11-month world travels


BY MARISA KWIATKOWSKI
[email protected]
219.662.5333
| Tuesday, January 29, 2008 | 6 comment(s)





 CROWN POINT | For 22 years, Erin McKenna said she lived in the region with her eyes closed.

It took 11 months and 12 countries for the 23-year-old Crown Point resident’s eyes to open to a world beyond her middle-class American upbringing.

McKenna called the rigorous trip “a personal wake-up call.”

“You see starvation, you see rape, things that will slap you in the face,” she said. “You learn to silence yourself, your desire and sense of entitlement.”



McKenna said she joined nearly 50 other people from across the United States to travel most of 2007 in The World Race, a mission-based trip dedicated to personal and spiritual growth, and outreach.

During her travels, McKenna said she fed the poor, worked with local churches and orphanages, taught English and brought prostitutes out of the sex trade in Thailand.

She said it was six months before she broke down emotionally.

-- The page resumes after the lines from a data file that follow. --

β-Al<sub>0.75</sub>In<sub>0.5</sub>Ga<sub>0.75</sub>O<sub>3</sub>/β-Ga<sub>1.5</sub>Al<sub>0.5</sub>O<sub>3</sub> heterojunction grown on β-Al<sub>1.25</sub>In<sub>0.5</sub>Ga<sub>0.25</sub>O<sub>3</sub>(001) / an ML model of a dielectric-dependent hybrid + spin-orbit coupling (remark: this method failed a lab check) / electron barrier from the first layer into the second: 0.29 eV
β-AlGa<sub>0.5</sub>In<sub>0.5</sub>O<sub>3</sub>/β-Ga<sub>0.5</sub>Al<sub>1.5</sub>O<sub>3</sub> heterojunction grown on β-Al<sub>0.5</sub>Ga<sub>1.5</sub>O<sub>3</sub>(010) / an ML model of a dielectric-dependent hybrid + spin-orbit coupling (remark: this method failed a lab check) / electron barrier from the first layer into the second: 1.55 eV
β-Ga<sub>2</sub>O<sub>3</sub>/β-In<sub>0.5</sub>Al<sub>1.5</sub>O<sub>3</sub> heterojunction grown on β-Al<sub>0.75</sub>In<sub>0.25</sub>GaO<sub>3</sub>(001) / an ML model of a dielectric-dependent hybrid + spin-orbit coupling (remark: this method failed a lab check) / electron barrier from the first layer into the second: 0.81 eV
β-Ga2O3/β-Al1.25Ga0.75O3 on β-Al1.25In0.25Ga0.5O3(010) / an ML model of a dielectric-dependent hybrid + spin-orbit coupling (remark: this method failed a lab check) / electron barrier from the first layer into the second: 1.34 eV
β-Al0.25In0.5Ga1.25O3/β-Al1.5In0.5O3 on β-Al0.25In0.25Ga1.5O3(010) / an ML model of a dielectric-dependent hybrid + spin-orbit coupling (remark: this method failed a lab check) / electron barrier from the first layer into the second: 1.10 eV
PbHfO<sub>3</sub>/LaY<sub>0.25</sub>Lu<sub>0.75</sub>O<sub>3</sub> heterojunction grown on NdScO<sub>3</sub>(001) / an ML model of a dielectric-dependent hybrid + spin-orbit coupling (remark: this method failed a lab check) / electron barrier from the first layer into the second: 3.02 eV
PbHfO<sub>3</sub>/SrSnO<sub>3</sub> heterojunction grown on Sr<sub>0.5</sub>Pb<sub>0.5</sub>ZrO<sub>3</sub>(001) / an ML model of a dielectric-dependent hybrid + spin-orbit coupling (remark: this method failed a lab check) / electron barrier from the first layer into the second: -0.75 eV
AgTaO<sub>3</sub>/PbTiO<sub>3</sub> heterojunction grown on KNbO<sub>3</sub>(001) / an ML model of a dielectric-dependent hybrid + spin-orbit coupling (remark: this method failed a lab check) / electron barrier from the first layer into the second: -0.31 eV
Sr<sub>0.5</sub>Ba<sub>0.5</sub>HfO<sub>3</sub>/LaLu<sub>0.25</sub>Sc<sub>0.75</sub>O<sub>3</sub> heterojunction grown on AgTaO<sub>3</sub>(001) / an ML model of a dielectric-dependent hybrid + spin-orbit coupling (remark: this method failed a lab check) / electron barrier from the first layer into the second: 0.94 eV
Ca0.5Pb0.5HfO3/Ba0.5Ca0.5Hf0.5Ti0.5O3 on PbSnO3(001) / an ML model of a dielectric-dependent hybrid + spin-orbit coupling (remark: this method failed a lab check) / electron barrier from the first layer into the second: -1.24 eV
β-In<sub>0.25</sub>Al<sub>0.75</sub>GaO<sub>3</sub>/β-Ga<sub>1.25</sub>Al<sub>0.75</sub>O<sub>3</sub> heterojunction grown on β-Al<sub>1.25</sub>Ga<sub>0.75</sub>O<sub>3</sub>(001) / an ML model of a dielectric-dependent hybrid + spin-orbit coupling (remark: this method failed a lab check) / electron barrier from the first layer into the second: 0.31 eV
Sr<sub>0.5</sub>Ba<sub>0.5</sub>TiO<sub>3</sub>/Ca<sub>0.5</sub>Ba<sub>0.5</sub>TiO<sub>3</sub> heterojunction grown on LSAT(001) / an ML model of a dielectric-dependent hybrid + spin-orbit coupling (remark: this method failed a lab check) / electron barrier from the first layer into the second: 0.00 eV
Pb<sub>0.5</sub>Sr<sub>0.5</sub>SnO<sub>3</sub>/SrTi<sub>0.75</sub>Sn<sub>0.25</sub>O<sub>3</sub> heterojunction grown on SrTiO<sub>3</sub>(001) / an ML model of a dielectric-dependent hybrid + spin-orbit coupling (remark: this method failed a lab check) / electron barrier from the first layer into the second: -0.28 eV
YLuO<sub>3</sub>/SrZrO<sub>3</sub> heterojunction grown on Ba<sub>0.5</sub>Sr<sub>0.5</sub>TiO<sub>3</sub>(001) / an ML model of a dielectric-dependent hybrid + spin-orbit coupling (remark: this method failed a lab check) / electron barrier from the first layer into the second: -1.43 eV
SrSn0.75Ge0.25O3/Ba0.5Sr0.5TiO3 heterojunction, (001) orientation, at the in-plane lattice constant of BiAl0.25Sc0.75O3 / an ML model of a dielectric-dependent hybrid + spin-orbit coupling (remark: this method failed a lab check) / electron barrier from the first layer into the second: -0.04 eV
Ba0.5Ca0.5Hf0.25Sn0.75O3/BaSn0.5Ti0.5O3 on Ba0.5Pb0.5Sn0.5Ti0.5O3(001) / an ML model of a dielectric-dependent hybrid + spin-orbit coupling (remark: this method failed a lab check) / electron barrier from the first layer into the second: 0.15 eV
Approximate values from a learned model (not calculations).

ML-r2SCAN+rVV10 predicts that (ZrO$_2$)$_{0.837}$(La$_2$O$_3$)$_{0.163}$ glass (remark: a learned potential made the glass) has a formation energy per atom (E$_{form}$) of -3.7 eV per atom.
ML-r2SCAN+rVV10 predicts that amorphous Mo73La27 oxide (remark: a learned potential made the glass) has a formation energy per atom (E$_{form}$) of -2.7 eV per atom.
ML-r2SCAN+rVV10 predicts that amorphous Zr67La26Hf7 oxide (remark: a learned potential made the glass) has a formation energy per atom (E$_{form}$) of -3.7 eV per atom.
ML-r2SCAN+rVV10 predicts that Ta$_{0.75}$Sr$_{0.25}$O$_{0.438}$N$_{1.125}$ glass (remark: a learned potential made the glass) has a formation energy per atom (E$_{form}$) of -1.8 eV per atom.
ML-r2SCAN+rVV10 gives Al$_{57}$C$_{21}$N$_{11}$H$_{11}$ glass (2.523 g/cm3) (remark: a learned potential made the glass) a formation energy per atom (E$_{form}$) of -0.2 eV per atom.
ML-r2SCAN+rVV10 predicts that B$_{12}$Te$_{34}$Se$_{54}$ glass (remark: a learned potential made the glass) has a formation energy per atom (E$_{form}$) of -0.1 eV per atom.
ML-r2SCAN+rVV10 predicts that Ag$_{55}$Te$_{45}$ glass (remark: a learned potential made the glass) has a formation energy per atom (E$_{form}$) of 0.0 eV per atom.
ML-r2SCAN+rVV10 gives Si$_{0.83}$Al$_{0.17}$O$_{1.166}$N$_{0.5}$ glass (remark: a learned potential made the glass) a formation energy per atom (E$_{form}$) of -2.3 eV per atom.
ML-DFT (r2SCAN) predicts that amorphous Co73B11Fe6Y10 (remark: a learned potential made the glass) has a formation energy per atom (E$_{form}$) of 0.0 eV per atom.
ML-r2SCAN+rVV10 gives (Ta$_2$O$_5$)$_{0.429}$(HfO$_2$)$_{0.571}$ glass (remark: a learned potential made the glass) a formation energy per atom (E$_{form}$) of -3.3 eV per atom.
ML-r2SCAN+rVV10 gives non-crystalline Hf18.8Zr7.4Si6.4La1O66.5 (remark: a learned potential made the glass) a formation energy per atom (E$_{form}$) of -3.6 eV per atom.
ML-DFT (r2SCAN) predicts that Fe$_{52}$Co$_{16}$Al$_{16}$P$_{16}$ glass (remark: a learned potential made the glass) has a formation energy per atom (E$_{form}$) of -0.2 eV per atom.
ML-r2SCAN+rVV10 predicts that (La$_2$O$_3$)$_{0.549}$(Al$_2$O$_3$)$_{0.221}$(HfO$_2$)$_{0.142}$(SiO$_2$)$_{0.088}$ glass (remark: a learned potential made the glass) has a formation energy per atom (E$_{form}$) of -3.6 eV per atom.
ML-r2SCAN+rVV10 gives Ge$_6$As$_{60}$S$_{34}$ glass (remark: a learned potential made the glass) a formation energy per atom (E$_{form}$) of 0.0 eV per atom.
ML-r2SCAN+rVV10 gives (BaO)$_{0.78}$(La$_2$O$_3$)$_{0.183}$(Y$_2$O$_3$)$_{0.037}$ glass (remark: a learned potential made the glass) a formation energy per atom (E$_{form}$) of -3.1 eV per atom.
ML-r2SCAN+rVV10 gives As$_5$B$_{65}$H$_{30}$ glass (1.876 g/cm3) (remark: a learned potential made the glass) a formation energy per atom (E$_{form}$) of 0.1 eV per atom.
ML-r2SCAN+rVV10 predicts that amorphous Ga61Si39 oxide (remark: a learned potential made the glass) has a formation energy per atom (E$_{form}$) of -2.4 eV per atom.
ML-r2SCAN+rVV10 predicts that (HfO$_2$)$_{0.684}$(Ta$_2$O$_5$)$_{0.204}$(Ga$_2$O$_3$)$_{0.112}$ glass (remark: a learned potential made the glass) has a formation energy per atom (E$_{form}$) of -3.3 eV per atom.
ML-r2SCAN+rVV10 predicts that Zr$_{0.6}$La$_{0.4}$O$_{1.221}$N$_{0.386}$ glass (remark: a learned potential made the glass) has a formation energy per atom (E$_{form}$) of -3.2 eV per atom.
ML-r2SCAN+rVV10 gives amorphous Sc53B33P14 oxide (remark: a learned potential made the glass) a formation energy per atom (E$_{form}$) of -3.2 eV per atom.
ML-r2SCAN+rVV10 gives (SiO$_2$)$_{0.55}$(HfO$_2$)$_{0.45}$ glass (remark: a learned potential made the glass) a formation energy per atom (E$_{form}$) of -3.3 eV per atom.
ML-r2SCAN+rVV10 predicts that amorphous Zn77Al17Ge6 oxide (remark: a learned potential made the glass) has a formation energy per atom (E$_{form}$) of -1.9 eV per atom.
ML-DFT (r2SCAN) gives Co$_{61}$B$_{29}$P$_{10}$ glass (remark: a learned potential made the glass) a formation energy per atom (E$_{form}$) of -0.1 eV per atom.
ML-r2SCAN+rVV10 predicts that (Bi$_2$O$_3$)$_{0.324}$(WO$_3$)$_{0.382}$(La$_2$O$_3$)$_{0.147}$(TeO$_2$)$_{0.147}$ glass (remark: a learned potential made the glass) has a formation energy per atom (E$_{form}$) of -2.1 eV per atom.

“I struggled a lot,” McKenna said. “It’s heart wrenching. You can go play with (orphans), feed them, then you send them back.”

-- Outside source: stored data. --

{"compound": "orthorhombic BaI2 (001) grown on palmierite-type Sr3V2O8 (01-12)", "method": "ML-r2SCAN+rVV10 with HSE06 band edges", "valence offset (film less substrate) [eV]": 1.92}
{"compound": "MnPtSO6", "space_group": "P-31c", "method": "ML-PBEsol+U", "static dielectric constant": 12.1}
{"compound": "AgMgAl4", "space_group": "P6/mmm", "method": "ML-r2SCAN meta-GGA", "shear modulus [GPa]": 31.2}
{"compound": "intermetallic Cs2MgIn4", "space_group": "Amm2", "system": "(0 1 0)-oriented surface", "method": "ML-r2SCAN meta-GGA", "work function [eV]": 2.20}
{"compound": "Ca2Cd2TeSe3", "space_group": "Cm", "system": "temperature: 300", "method": "ML-r2SCAN+rVV10", "mean lattice thermal conductivity with one isotope of each element at 300 K by the Boltzmann equation in r2SCAN [W/(m K)]": 1.49}
{"compound": "La3CCl5", "space_group": "P-1", "method": "ML-HSE06 hybrid DFT", "estimated band gap [eV]": 1.30}
{"compound": "Sr2OBrH", "space_group": "C2/m", "method": "ML-r2SCAN meta-GGA", "hole mass [m_e]": 8.8}
{"compound": "melt-quenched amorphous Y0.44Si0.29La0.27OxNy (N/(N+O) = 0.08)", "method": "ML-r2SCAN meta-GGA", "remark": "a learned potential made the glass", "estimated gap with tail states [eV]": 3.68}
{"compound": "Cr3Bi2Br12Cl2", "space_group": "R-3m", "system": "T/K = 300", "method": "ML-r2SCAN+U+rVV10", "isotopically pure lattice thermal conductivity [W/(m K)]": 0.69}
{"compound": "Ge (100) contacted by Mn5Si3", "method": "ML-r2SCAN with HSE06 band edges", "remark": "this method failed a lab check", "electron barrier [eV]": 0.53}
{"compound": "indium scandium titanium nitride InScTi2N4", "space_group": "Imma", "system": "neutral N vacancy (V_N), nitrogen chemical potential at its upper limit", "method": "ML-r2SCAN meta-GGA", "formation energy [eV]": 1.52}
{"compound": "nickel zinc germanide Ni5ZnGe3", "space_group": "P63/mcm", "method": "ML-r2SCAN meta-GGA", "estimated band gap [eV]": 0.00}
{"compound": "GaAs–GaAs0.4375P0.5625 heterointerface, pseudomorphic on GaP(001)", "method": "ML-HSE06 with spin–orbit coupling", "remark": "this method failed a lab check", "electron barrier from the first layer into the second [eV]": 0.09}
{"compound": "β-Al1.5In0.5O3–β-Al0.75Ga1.25O3 heterointerface, pseudomorphic on β-AlGaO3(−201)", "method": "an ML model of a dielectric-dependent hybrid with spin–orbit coupling", "remark": "this method failed a lab check", "electron barrier from the first layer into the second [eV]": -0.31}
{"compound": "hafnium phosphide Hf2P", "space_group": "Fddd", "system": "(0 1 3)-oriented surface", "method": "ML-r2SCAN meta-GGA", "work function [eV]": 3.88}
{"compound": "yttrium vanadium oxide YVO3", "space_group": "Pmn21", "method": "ML-HSE06 hybrid DFT", "electronic permittivity": 4.72}
{"compound": "intermetallic Mg2Zn11", "space_group": "Pm-3", "method": "ML-r2SCAN meta-GGA", "formation energy [eV per atom]": -0.06}
{"compound": "melt-quenched amorphous As26Ga8Ge33Se33", "method": "an ML model of a learned potential", "density [g/cm³]": 4.74}
{"compound": "thallium neodymium iodide TlNdI4", "space_group": "C2/c", "method": "ML-r2SCAN+U", "bulk modulus [GPa]": 12.2}
{"compound": "SrTaF7", "space_group": "P21/m", "system": "O on F's site", "method": "ML-HSE06 hybrid DFT", "remark": "further charges may be stable", "transition level above valence band (0/-1) [eV]": 3.73}
{"compound": "ordered Sn0.5Ge0.5Te", "space_group": "R3m", "system": "(01-18)-oriented surface", "method": "ML-r2SCAN meta-GGA", "surface energy [J/m²]": 0.22}
{"compound": "amorphous Se88Ta12 oxynitride with 23% N", "method": "an ML model of a learned potential", "density [g/cm³]": 4.30}
{"compound": "SrSc3Cu3TcO12", "space_group": "P-1", "method": "ML-r2SCAN meta-GGA", "electronic permittivity": 7.36}
{"compound": "cation-ordered rock-salt Li3NbO4 (100) grown on tetragonal AlInP2 (112) [zincblende (110)]", "method": "ML-r2SCAN+rVV10 with HSE06 band edges", "valence offset (film less substrate) [eV]": -2.83}
{"compound": "perovskite LaRhO3 (110) on rhombohedral Ba2NF (01-12), fit 3", "method": "ML-r2SCAN+rVV10", "remark": "this method failed a lab check", "work of separation [J/m²]": 1.88}
{"compound": "amorphous Al50Zr35Ta15 oxide", "method": "ML-r2SCAN+rVV10", "remark": "a learned potential made the glass", "density [g/cm³]": 5.06}
{"compound": "Na3GeTe3", "space_group": "P21/c", "method": "ML-r2SCAN+rVV10", "hole mass [m_e]": 1.22}
{"compound": "melt-quenched amorphous Sb32Te68", "method": "ML-r2SCAN with HSE06's shift", "remark": "a learned potential made the glass; this method failed a lab check", "estimated Tauc gap [eV]": 0.59}
{"compound": "melt-quenched amorphous Ta0.41Hf0.26Al0.22Nb0.11O2.15", "method": "ML-r2SCAN meta-GGA", "remark": "a learned potential made the glass", "static dielectric constant": 16.1}
{"compound": "gallium iridium selenide GaIrSe3", "space_group": "R-3", "method": "ML-HSE06 hybrid DFT", "estimated band gap [eV]": 0.94}
{"compound": "6H SiC (0001)B on hexagonal Dy (0001), fit 2", "method": "ML-r2SCAN+rVV10", "remark": "this method failed a lab check", "work of separation [J/m²]": 4.70}
{"compound": "Cr in W at 750 K", "method": "ML-r2SCAN meta-GGA", "free energy of segregation to grain boundaries [eV]": -0.59}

She said she lived off $7 a day in some of the world’s poorest countries. They traveled to Mexico, Guatemala, Nicaragua, Costa Rica, Peru, Swaziland, Thailand, Cambodia, China and others.

McKenna returned to Crown Point in November and said she will continue her mission work.

“When you see what I see and know what I know, you can’t go back,” she said. “The little faces burned in my heart need someone to fight for them.”




McKenna said she will not fight alone.

During the World Race, she met her now-fiance Chad Mast, 28, of San Diego.





Mast was a team leader for The World Race and said he and McKenna developed a friendship during the trip that evolved into more when they got home. They were engaged at Christmas.